Show that $\phi: \mathbb{R}_3[x]\rightarrow\mathbb{R}^3, \phi(p):=[p(-1), p(0), p(1)] $ is a linear transformation
Solution 1:
Apparently, the problem is essentially solved within the formulation and comments, but because there are a lot of upvotes and no answer, I propose to write one up.
As OP rightly observes, the map in question obeys the rule: $$\phi( \alpha p + \beta q ) = \alpha \phi(p) + \beta \phi(q)$$ (note that the expression $\alpha \begin{bmatrix} p(-1) \\ p(0) \\ p(1) \end{bmatrix} + \beta \begin{bmatrix} q(-1) \\ q(0) \\ q(1) \end{bmatrix} $ is $\alpha \phi(p) + \beta \phi(q)$ ).
It remains to see that this condition implies linearity of $\phi$, which is defined by the following contidions:
- For any $p,q \in \mathbb R_3[x]$, it holds that $\phi(p + q) = \phi(p) + \phi(q)$.

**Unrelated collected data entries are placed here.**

GaB3P4 [No. 215] by PET-OMat-S (machine-learned potential) (remark: without LO-TO splitting) -> highest Γ-point phonon frequency 697 1/cm
PbGeCO [No. 156] by rev-vdW-DF2 (remark: without LO-TO splitting) -> highest Γ-point phonon frequency 661 1/cm
PbGe [No. 216] by CHGNet 0.3.0 (machine-learned potential) (remark: without LO-TO splitting) -> highest Γ-point phonon frequency 162 1/cm
ZnCuO2 [No. 123] by MACE-MPA-0 (machine-learned potential) (remark: without LO-TO splitting) -> highest Γ-point phonon frequency 379 1/cm
TiMoAlC [No. 164] by PET-OMat-S (machine-learned potential) (remark: without LO-TO splitting) -> highest Γ-point phonon frequency 655 1/cm
LiH [Fm-3m] by PBEsol (remark: without LO-TO splitting) -> highest Γ-point phonon frequency 622 1/cm; vs measured: highest zone-centre phonon 590.4 cm⁻¹ (zone-centre TO phonon)
SnGe2Si3N8 [No. 6], (010) in-plane biaxial strain of -1.2% by PBE (remark: without LO-TO splitting) -> highest Γ-point phonon frequency 1000 1/cm
Cd2SeTe [No. 115], under biaxial strain of +3% in the (001) plane, other dimensions fixed by PBEsol (remark: without LO-TO splitting) -> highest Γ-point phonon frequency 148 1/cm
Ca2RuSnO6 [P4/mmm] by SevenNet-l3i5 (machine-learned potential) (remark: without LO-TO splitting) -> highest Γ-point phonon frequency 783 1/cm
cubic SrTiO3, uniaxial [111] strain of +1.5% by LDA (remark: without LO-TO splitting) -> highest Γ-point phonon frequency 558 1/cm; vs measured: unstrained SrTiO3 (cubic perovskite, Pm-3m): highest zone-centre phonon 546.1 cm⁻¹ (single crystal, 300 K, FTIR reflectivity)
SiTi [No. 225], (001) in-plane biaxial strain of -0.5% by PBE (remark: without LO-TO splitting) -> highest Γ-point phonon frequency 403 1/cm
SiO2 [P6522], -0.75% uniaxial strain along [0001] by PBEsol (remark: without LO-TO splitting) -> highest Γ-point phonon frequency 1242 1/cm; vs measured: unstrained SiO2 (P42/mnm): highest zone-centre phonon 966.2 cm⁻¹ (Raman)
CdZnO2 [R3m], -1% biaxial strain in the (0001) plane by PBE (remark: without LO-TO splitting) -> highest Γ-point phonon frequency 522 1/cm
LaLuAl2O6 [P-3m1] by MACE-MPA-0 (machine-learned potential) (remark: without LO-TO splitting) -> highest Γ-point phonon frequency 831 1/cm
ZrS2, sheet, -0.75% biaxial strain in its plane by GFN1-xTB (tight binding) (remark: without LO-TO splitting) -> highest Γ-point phonon frequency 290 1/cm
Sb2S3, sheet by PET-OMAD-S (machine-learned potential) (remark: without LO-TO splitting) -> highest Γ-point phonon frequency 298 1/cm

- For any $p \in \mathbb R_3[x]$, $\alpha \in \mathbb R$, it holds that $\phi(\alpha p) = \alpha \phi(p)$.
We know that $\phi$ satisfies the condition:
- For any $p,q \in \mathbb R_3[x]$, $\alpha,\beta \in \mathbb R$, it holds that $\phi(\alpha p + \beta q) = \alpha \phi(p) + \beta \phi(q)$.
Now, putting $\alpha = \beta = 1$ in 3., we recover condition 1. Putting $\beta = 0$ and $q$ arbitrary, we recover condition 2. So, both conditions hold, and $\phi$ is indeed linear.
As an aside, note that if $\phi$ is linear, i.e. 1. and 2. hold, then: $$ \phi(\alpha p + \beta q) = \phi( \alpha p) + \phi(\beta q)= \alpha \phi(p) + \beta \phi(q)$$ so condition 3. follows. This means that 3. is in fact a different formulation of linearity (in fact, it might be taken as an alternative definition).